"Joy and pleasure are as real as pain and sorrow and one must learn what they have to teach. . . ." -- Sean Russell, from Gatherer of Clouds

"If you're not having fun, you're not doing it right." -- Helyn D. Goldenberg

"I love you and I'm not afraid." -- Evanescence, "My Last Breath"

“If I hear ‘not allowed’ much oftener,” said Sam, “I’m going to get angry.” -- J.R.R. Tolkien, from Lord of the Rings

Sunday, October 14, 2012

Reviews in Brief: Some Thoughts on Peter Jackson's The Lord of the Rings

I broke down and bought the DVDs for Peter Jackson's The Lord of the Rings trilogy, mostly because I got them really cheap. After watching a couple of times, I have some thoughts. This is not really a "review" as such, just some things I noticed. (I should note that this is based on the DVD of the theatrical release. I'm not sure I could survive the extended version.)

First, a caveat: Adaptations from one medium to another are, as they say, fraught with consequences. One of the most successful adaptations I've seen was Brokeback Mountain, and that was developed from a short story. One might guess, then, that adapting a trilogy of novels that run well over a thousand pages would pose some risks. I've tried to stay away from comparisons, because the film is not the book, but there are a number of problem areas that caught my attention that are, I think, internal to the film.

Character and motivations: What I call the "basis" for the action. A few things jumped out at me: Merry and Pippin wind up on the quest by happenstance, and there's really no foundation for their participation aside from that. We get no real sense of a bond between them and Frodo that would support their involvement on any other than the most rudimentary level. Likewise, the relationship between Eowyn and Faramir is left to assumption -- we get one glimpse of them standing next to each other at the coronation, but as I recall, there's not even a glance to seal the assumption. Aragorn as a character is well done, within a somewhat limited scope, but there's a dimension missing: what he is in the movie is an adventurer on his way to becoming a king and not a king on the way to reclaiming his throne, despite repeated references to his heritage.

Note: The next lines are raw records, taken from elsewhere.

DFT results

formula	space group	system	theory	remark	result
B₆P₅As	Cm	-	mBEEF	-	theoretical widest gap near the Fermi level 1.522 eV; theoretical gap between filled and empty levels 1.522 eV
Au4In4SnBi3	Pm	-	GGA-PBEsol	-	bulk modulus 60 GPa
Fe₂CoGaC	P2/m	S_C, 1-in-6 replacement	GGA-PBEsol	-	density of states within about 0.4 eV of the Fermi level 0.950 states/eV per atom; spin polarisation near the Fermi level -30.00 %; net spin moment of the cell 12.73 μB; largest spin moment on one atom 1.419 μB
Ti₄WAl₂C₃	R3m	-	optB86b-vdW	-	density of states within about 0.4 eV of the Fermi level 0.356 states/eV per atom
CsNaPbF₆	P312	-	HSE	-	theoretical widest gap near the Fermi level 5.916 eV; theoretical gap between filled and empty levels 5.916 eV
TaNbAgS₄	-	neutral Ag_Nb in a sheet, 28-atom supercell, referenced to the pure elements	optB88-vdW	doubtful: it includes the strain energy of another functional's geometry	defect formation energy 4.66 eV
Ca₃Mg₃In₈	C2/m	neutral V_Ca (17-fold site), 28 atoms per supercell	r²SCAN	-	mean outward shift of the defect site's first shell of neighbours -0.022 Å; largest shift of a host atom 0.111 Å
BaHOCl	Pnma	-	evGW0@r2SCAN	-	theoretical widest gap near the Fermi level 7.746 eV; theoretical gap between filled and empty levels 7.746 eV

There's a difference. Leaving the reforging of Anduril until late in the story was a mistake, I think, as was glossing over Aragorn's confrontation with Sauron via the palantir. Again, it leaves important parts of the story with no basis -- too often, I found myself wonder "Why is this happening?"

I don't know what Cate Blanchett had been smoking -- she looked and acted like she was stoned -- but it should probably be illegal. Galadriel has none of the humanity one sees in the other elves, and again, it undercuts the impact of what she says and does.

On the whole, the characters for the most part lack depth, and given the caliber of the cast, I have to fault the script.

The one other important respect in which I think the film trilogy falls short is that Jackson couldn't seem to settle on a consistent tone. Even without reference to the books, what we're seeing is high heroic fantasy, in which we're assured the good guys win (Jackson even sets it up so that the Shire is completely untouched by Sauron's machinations), but the context is Hollywood realism in a fairly run-of-the-mill adventure story. It's an uneasy mix, and Jackson didn't seem to be able to find a comfortable middle ground.

The Fellowship of the Ring is certainly the best of the three -- the tightest and most coherent -- while the other two gradually come unglued.

I'll probably watch the whole thing again, at some point, in spite of Jackson's tendency to milk scenes that need to be tight and truncate scenes that need more development -- there are too many of those to enumerate, but take the final scene in the Grey Havens as the type specimen -- because there is credible work done by the cast, and the scenery is gorgeous. (And there's another disjunction with the action: there's more fantasy in the landscape than in the story.)